MongoDB

Designing a Configuration Management System

Build a centralized configuration service like etcd or AWS AppConfig — covering versioning, hot reload, feature flags, and rollout controls.

S

srikanthtelkalapally888@gmail.com

Designing a Configuration Management System

A centralized configuration system allows services to read runtime config without redeployment.

Requirements

  • Centralized config for 500+ services
  • Changes propagate in <5 seconds
  • Versioning + rollback
  • Per-environment configs (dev, staging, prod)
  • Access control

Architecture

Config Admin UI
    ↓
Config Service API
    ↓
  etcd / DynamoDB (storage)
    ↓
  Event Bus (changes)
    ↓
Service Config SDK
  (poll or push)

Config SDK Pattern

# Service uses config SDK
config = ConfigClient(service='order-service', env='prod')

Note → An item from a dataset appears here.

{"compound": "Al₂O₃ (amorphous, 7.2 surface OH per nm²)", "system": "surface Al atom (bonded to 5 O, and to S of the adsorbate; 2.0 Å below the adsorbate-free surface's top heavy atom) beside intact adsorbed EtSH, coverage 0.90 per nm²", "method": "r²SCAN+rVV10", "remark": "one small patch, and a learned potential made the glass; the surface is metastable, as it has a lower form", "smallest bonded Al–O distance [Å]": 1.83, "maximum bond distance r_max(Al–O) [Å]": 2.04, "bond length between surface Al and adsorbate S [Å]": 2.56}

max_retry = config.get('max_retries', default=3)
fee_rate = config.get('payment.fee_rate', default=0.029)

# SDK automatically refreshes config every 30s

Hot Reload (Push Model)

Admin changes config
    ↓
Config Service stores in etcd
    ↓
etcd watch triggers event
    ↓
Config Service pushes to connected services via SSE/WebSocket
    ↓
Service reloads config in-memory (no restart)

Versioning

config_versions:
  v1: { max_retries: 3, timeout: 5000 }
  v2: { max_retries: 5, timeout: 3000 }
  v3: { max_retries: 5, timeout: 3000, feature_x: true }

Current: v3
Rollback: → v2 (one command)

Per-Environment

Namespace: service_name/environment/key

order-service/prod/max_retries = 5
order-service/staging/max_retries = 3
order-service/dev/max_retries = 1

Access Control

Service accounts: Read-only own namespace
Ops team: Read/write all namespaces
Admin: Full CRUD + version management

Conclusion

etcd-backed config with push propagation and versioning enables safe, instant configuration changes across fleets of services.